Mitigating downtime when selecting a new active node

We are reviewing Vault to see if it can help with our secret management. For a POC, we created an EKS cluster and used the official helm chart to deploy a HA Vault cluster & enabled ingress via an ALB.
However, testing under load we have found that should the active node be killed no traffic is served.

I understand this is be design - there can only be 1 active node, so requests cannot be served while the active node is being changed. However, while this process is quick (~1s) the concern is a cluster receiving 100’s of requests a second, moving to potentially 1000’s, thats a lot of failing requests in that period. Combined with the fact that theres a few comments out there from people seeing it take 30s, or even 1 case of someone mentioning it taking 5 mins.

As the company grows, we are going to be handling a large number of requests a second that cannot fail. The concern is, during cluster upgrades (which need to happen regularly for compliance) that the active node switching is going to be something that happens & we need to try ensure that the impact is ideally nothing.

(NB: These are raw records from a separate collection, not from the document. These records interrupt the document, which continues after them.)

Relaxed crystal structures

InSbO4 (P2/c), relaxed in r2SCAN+rVV10:
{"group": "P2/c", "cell": {"a": 4.804, "b": 5.742, "c": 5.217, "beta": 92.9}, "sites": [["In", "2e", 0, 0.1711, 0.25], ["Sb", "2f", 0.5, 0.6619, 0.25], ["O", "4g", 0.2416, 0.1172, 0.5953], ["O", "4g", 0.2813, 0.4012, 0.0627]]}

InSbO4 (P21/c), relaxed in r2SCAN+rVV10:
{"group": "P2_1/c", "cell": {"a": 5.737, "b": 4.785, "c": 5.678, "beta": 111.07}, "sites": [["Sb", "2a", 0, 0, 0], ["In", "2d", 0.5, 0, 0.5], ["O", "4e", 0.8624, 0.2846, 0.1745], ["O", "4e", 0.3289, 0.3277, 0.6314]]}

InAsO4 (P21/c), relaxed in r2SCAN+rVV10:
{"group": "P2_1/c", "cell": {"a": 5.441, "b": 4.663, "c": 5.351, "beta": 109.48}, "sites": [["As", "2a", 0, 0, 0], ["In", "2d", 0.5, 0, 0.5], ["O", "4e", 0.8724, 0.2739, 0.1901], ["O", "4e", 0.3168, 0.3511, 0.61]]}

InSbO4 (P-421m), relaxed in r2SCAN+rVV10:
{"group": "P-42_1m", "cell": {"a": 4.744, "c": 6.46}, "sites": [["In", "2c", 0, 0.5, 0.1216], ["Sb", "2c", 0, 0.5, 0.6222], ["O", "4e", 0.3111, 0.8111, 0.1474], ["O", "4e", 0.3005, 0.8005, 0.6083]]}

InGaTeO6 (P312), relaxed in r2SCAN+rVV10:
{"group": "P312", "cell": {"a": 5.069, "c": 4.579}, "sites": [["In", "1a", 0, 0, 0], ["Ga", "1d", "1/3", "2/3", 0.5], ["Te", "1f", "2/3", "1/3", 0.5], ["O", "6l", 0.3596, 0.0066, 0.2695]]}
Relaxed point defects in TeZr3O8 (P-1)

Each is one defect in a periodic cell, named by the atoms that it adds and removes. Nearby atoms may have rearranged, and its site needn't be the most stable one. Unless it was free, the lattice is the bulk crystal's, which may come from another functional.

One O vacancy (O63Te8Zr24), relaxed in r2SCAN:
95
Lattice="-0.0181 -10.6444 0.0324 -6.7872 5.2861 7.9867 -7.2527 -15.9541 -7.9283" pbc="T T T"
O -7.134 -19.781 -7.764
O -7.202 -24.674 -7.661
Te -7.583 -20.924 -6.104
Te -7.562 -15.544 -6.143
O -5.557 -17.412 -5.823
O -5.495 -12.091 -5.841
O -8.724 -16.741 -4.98
O -8.792 -22.032 -4.86
O -7.485 -19.46 -4.843
O -7.473 -14.13 -4.827
Zr -5.368 -18.848 -4.263
Zr -5.346 -13.515 -4.276
O -10.289 -14.568 -4.132
O -10.397 -19.861 -4.039
O -3.909 -17.355 -3.843
O -3.905 -12.017 -3.829
Zr -8.945 -18.364 -3.609
Zr -8.925 -13.076 -3.621
O -6.819 -17.804 -3.026
O -5.512 -15.174 -2.989
O -6.784 -12.496 -3.022
O -5.503 -9.836 -2.971
Zr -3.535 -10.362 -2.255
Zr -10.527 -21.036 -2.227
Zr -10.624 -15.66 -2.215
Zr -3.554 -15.648 -2.235
O -8.751 -19.821 -2.08
O -8.797 -14.491 -2.052
O -9.236 -17.277 -1.854
O -9.203 -11.945 -1.852
O -2.195 -11.913 -1.876
O -2.199 -6.595 -1.922
Te -6.76 -16.299 -1.777
Te -6.743 -10.993 -1.767
O -4.993 -6.239 -1.176
O -12.028 -16.954 -1.054
O -11.991 -11.584 -1.135
O -4.994 -11.549 -1.123
O -3.933 -14.274 -0.758
O -3.889 -8.942 -0.767
O -10.873 -19.676 -0.714
O -10.915 -14.31 -0.689
Zr -8.858 -13.469 -0.27
Zr -8.794 -8.149 -0.318
Zr -1.929 -8.124 -0.332
Zr -1.832 -2.783 -0.321
O -0.153 -1.473 -0.156
O -7.191 -12.127 -0.057
O -7.178 -6.786 -0.093
O -6.855 -9.164 0.123
O -6.878 -14.505 0.155
Zr -12.079 -18.51 0.405
Zr -12.245 -13.177 0.381
Zr -5.226 -13.148 0.385
Zr -5.227 -7.814 0.355
O -3.108 -6.937 0.798
O -3.152 -1.669 0.803
O -10.168 -12.342 0.865
O -10.091 -7.038 0.859
O -9.072 -15.062 1.228
O -9.05 -9.733 1.208
O -2.074 -9.723 1.15
O -2.074 -4.365 1.208
Te -7.302 -4.987 1.831
Te -7.316 -10.296 1.875
O -11.845 -9.371 1.947
O -4.842 -9.333 1.922
O -4.857 -4.007 1.94
O -11.891 -14.697 1.976
O -5.274 -6.761 2.099
O -5.296 -1.457 2.141
Zr -10.53 -10.949 2.311
Zr -10.513 -5.604 2.309
Zr -3.531 -5.576 2.306
Zr -3.508 -0.261 2.271
O -8.547 -11.431 3.065
O -7.26 -8.774 3.096
O -8.551 -6.097 3.072
O -7.259 -3.467 3.055
Zr -5.112 -8.249 3.719
Zr -5.135 -2.876 3.707
O -10.159 -9.252 3.914
O -10.159 -3.951 3.879
O -3.669 -6.731 4.138
O -3.651 -1.384 4.101
Zr -8.693 -2.464 4.296
Zr -8.701 -7.761 4.355
O -6.596 -7.129 4.925
O -5.262 -4.587 4.952
O -6.608 -1.979 4.972
O -5.168 0.904 4.955
O -8.563 -9.185 5.928
O -8.561 -3.881 5.87
Te -6.492 -5.682 6.179
Te -6.701 -0.628 6.444
Relaxed surfaces of Mo2N (I41/amd)

Miller indices refer to the conventional cell with roughly a = 4.2 Å, c = 8.0 Å. A slab's termination, or an adsorbate's site, needn't be the most stable one. Unless it was free, the lattice is the bulk crystal's, which may come from another functional.

A (001) slab with H added as an adsorbate (1 H, 16 Mo and 8 N atoms), relaxed in r2SCAN with the first 12 atoms held:
25
Lattice="4.2556 4.2556 0 -4.2556 4.2556 0 0 0 20.7374" pbc="T T F"
N 0 3.192 5.996
N 0 7.447 5.996
Mo -2.128 3.192 6.202
Mo 2.128 3.192 6.202
Mo 0 1.064 6.358
Mo 0 5.32 6.358
Mo -2.128 5.32 8.021
Mo 2.128 5.32 8.021
N -2.128 3.192 8.128
N 2.128 3.192 8.128
Mo 0 3.192 8.236
Mo 0 7.447 8.236
N -2.127 5.322 10.146
N 2.129 5.317 10.146
Mo 0 1.064 10.265
Mo 0 5.319 10.265
Mo -2.129 3.191 10.368
Mo 2.127 3.191 10.398
Mo 0.009 3.192 12.085
Mo -2.129 5.297 12.144
Mo 2.127 5.341 12.144
Mo -0.01 7.447 12.086
N -0.001 1.064 12.431
H -2.129 3.192 12.418
N -0.001 5.319 12.43

A (001) slab (16 Mo and 8 N atoms), relaxed in HSE06+D4 with the first 12 atoms held:
24
Lattice="4.2556 4.2556 0 -4.2556 4.2556 0 0 0 20.7374" pbc="T T F"
N 0 3.192 5.996
N 0 7.447 5.996
Mo -2.128 3.192 6.202
Mo 2.128 3.192 6.202
Mo 0 1.064 6.358
Mo 0 5.32 6.358
Mo -2.128 5.32 8.021
Mo 2.128 5.32 8.021
N -2.128 3.192 8.128
N 2.128 3.192 8.128
Mo 0 3.192 8.236
Mo 0 7.447 8.236
N -2.128 5.32 10.088
N 2.128 5.32 10.088
Mo 0 1.064 10.205
Mo 0 5.32 10.205
Mo -2.128 3.192 10.338
Mo 2.128 3.192 10.338
Mo 0 3.192 11.924
Mo 0 7.447 11.924
Mo -2.128 5.32 12.052
Mo 2.128 5.32 12.052
N 0 1.064 12.342
N 0 5.32 12.342

A (001) slab with H added as an adsorbate (1 H, 16 Mo and 8 N atoms), relaxed in HSE06+D4 with the first 12 atoms held:
25
Lattice="4.2556 4.2556 0 -4.2556 4.2556 0 0 0 20.7374" pbc="T T F"
N 0 3.192 5.996
N 0 7.447 5.996
Mo -2.128 3.192 6.202
Mo 2.128 3.192 6.202
Mo 0 1.064 6.358
Mo 0 5.32 6.358
Mo -2.128 5.32 8.021
Mo 2.128 5.32 8.021
N -2.128 3.192 8.128
N 2.128 3.192 8.128
Mo 0 3.192 8.236
Mo 0 7.447 8.236
N -2.127 5.321 10.088
N 2.128 5.318 10.088
Mo 0 1.064 10.199
Mo 0 5.32 10.199
Mo -2.128 3.192 10.305
Mo 2.127 3.192 10.336
Mo 0.013 3.192 11.968
Mo -0.013 7.447 11.969
Mo -2.129 5.298 12.053
Mo 2.127 5.341 12.053
N 0 1.064 12.318
H -2.128 3.192 12.288
N 0 5.319 12.318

So how are people handling this on production clusters? Is the expectation to just have clients re-try in the hope that a new active node is selected quickly enough that after a re-try or 2 its fine, or are there other options?
The majority of our traffic is going to be read requests - Does enterprise with performance replicas solve this issue? I assume the downtime during the active node selection would still happen, but the fact the standby nodes can response to read requests would that help mitigate issues?


Requests that cannot fail is something that is extremely difficult to achieve in reality.

As you mention the Enterprise performance replicas feature can be useful for read traffic, but no use for write requests. Also, even for reads you would like still get failed requests, as a load balancer detecting a failure before removing from a pool still takes some time.

In general for any connected remote system you need to assume failures and design accordingly - transient network or server issues are a fact of life, so requests will fail and need to be retried. Using techniques like random and exponential back off are advised to prevent cascading problems.

At the level of that many requests per second it may also be worth looking at functional sharding - multiple clusters split by usage type to reduce the impact of a single issue or blip.